Requirement: Using the course page on domain specific languages, explain in one or two sentences why readers are asked to check back later.

Source extract:

-- Opening Marker --

CS8803-DSL: Domain Specific Languages for High Performance Computing

CRN-93621

This course will empower students to design and implement Domain-Specific programming Languages (DSLs) to solve problems in High-Performance Computing (HPC) contexts. Students will learn basics of compiler construction and language design as it relates to the challenges of high-performance computing and performance engineering. The course will cover topics such as architectural modelling, optimization techniques, and program analysis, through the context of contemorary DSLs and research in the field. It is my hope that any student taking the course will leave with the skills to build compilers to solve programming problems in their own HPC research areas. The course will be project-focused, with a few assignments and a final project to design and implement a DSL for some HPC problem.

Learning Objectives

By the end of this course, students will be able to:

Measure and analyze the performance of compilers and HPC programs.
Design and implement languages to capture concepts in data/scientific domains.
Embed/integrate DSLs within existing programming languages and frameworks.
Adapt languages to model and target HPC architectures.
Apply optimization techniques to improve the performance of generated programs.
Communicate technical concepts to build your career in academic contexts.

We will accomplish these objectives through a combination of homework problems, discussions, group peer review activities, and a special project.

Policies

See the Course Policies for more information on grading, assignments, and other course policies.

Note: This course website is currently under construction. Please check back later for more information.

Course Information

Course Code: CS8803-DSL
CRN: 93621
Credits: 3
Instructor: Willow Ahrens (ahrens@gatech.edu)
Office Hours: Wednesday, 2:30-3:30, KACB 3144
TA: Vickrant Sreekanth (vickrant@gatech.edu)

-- Closing Marker --

Data block:

-- Opening Marker --

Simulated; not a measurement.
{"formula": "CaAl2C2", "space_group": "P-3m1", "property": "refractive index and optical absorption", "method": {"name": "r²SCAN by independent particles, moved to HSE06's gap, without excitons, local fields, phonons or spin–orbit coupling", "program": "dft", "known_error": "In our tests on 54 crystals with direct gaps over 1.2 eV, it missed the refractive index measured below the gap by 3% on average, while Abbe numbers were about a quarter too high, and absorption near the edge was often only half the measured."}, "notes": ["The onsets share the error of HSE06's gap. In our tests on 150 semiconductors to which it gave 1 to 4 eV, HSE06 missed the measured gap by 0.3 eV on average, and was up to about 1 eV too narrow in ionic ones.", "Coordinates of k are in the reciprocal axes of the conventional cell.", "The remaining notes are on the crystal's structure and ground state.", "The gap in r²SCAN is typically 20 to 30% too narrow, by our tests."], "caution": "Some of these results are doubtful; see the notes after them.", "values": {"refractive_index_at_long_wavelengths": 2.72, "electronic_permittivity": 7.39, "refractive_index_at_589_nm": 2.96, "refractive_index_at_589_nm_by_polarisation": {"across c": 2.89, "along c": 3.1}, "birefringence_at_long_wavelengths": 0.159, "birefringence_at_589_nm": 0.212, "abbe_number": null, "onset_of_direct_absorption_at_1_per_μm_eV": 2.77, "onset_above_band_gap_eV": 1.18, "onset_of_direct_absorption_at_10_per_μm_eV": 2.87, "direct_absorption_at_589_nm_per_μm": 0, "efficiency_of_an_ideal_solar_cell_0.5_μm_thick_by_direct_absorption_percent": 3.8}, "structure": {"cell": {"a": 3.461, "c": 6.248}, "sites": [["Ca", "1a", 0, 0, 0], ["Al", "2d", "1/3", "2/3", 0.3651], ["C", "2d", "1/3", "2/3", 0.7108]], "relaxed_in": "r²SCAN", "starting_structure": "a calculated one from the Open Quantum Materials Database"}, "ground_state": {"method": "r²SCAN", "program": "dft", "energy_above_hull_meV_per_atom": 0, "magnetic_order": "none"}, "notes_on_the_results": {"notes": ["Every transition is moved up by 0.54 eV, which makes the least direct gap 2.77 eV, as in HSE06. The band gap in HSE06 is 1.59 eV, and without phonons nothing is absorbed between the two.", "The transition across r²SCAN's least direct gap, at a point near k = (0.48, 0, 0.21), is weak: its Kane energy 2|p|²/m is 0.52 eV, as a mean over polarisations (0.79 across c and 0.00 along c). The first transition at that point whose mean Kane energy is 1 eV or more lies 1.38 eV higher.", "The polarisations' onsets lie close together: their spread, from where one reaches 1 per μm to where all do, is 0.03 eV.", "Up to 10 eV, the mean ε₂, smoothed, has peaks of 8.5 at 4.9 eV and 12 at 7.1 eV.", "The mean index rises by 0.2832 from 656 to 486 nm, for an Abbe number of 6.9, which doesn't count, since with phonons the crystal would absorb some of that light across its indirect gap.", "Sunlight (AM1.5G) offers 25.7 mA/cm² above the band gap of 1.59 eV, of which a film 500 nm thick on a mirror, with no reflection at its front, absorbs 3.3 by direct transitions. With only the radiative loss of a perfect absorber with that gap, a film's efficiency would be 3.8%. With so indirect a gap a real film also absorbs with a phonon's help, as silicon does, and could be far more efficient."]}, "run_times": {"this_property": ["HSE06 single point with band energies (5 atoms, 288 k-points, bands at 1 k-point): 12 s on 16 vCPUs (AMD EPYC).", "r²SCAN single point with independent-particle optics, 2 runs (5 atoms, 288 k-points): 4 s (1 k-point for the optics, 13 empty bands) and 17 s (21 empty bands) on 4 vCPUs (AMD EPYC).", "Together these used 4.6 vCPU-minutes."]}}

-- Closing Marker --

Expected answer: The course website is currently under construction, so readers are asked to come back later for more information.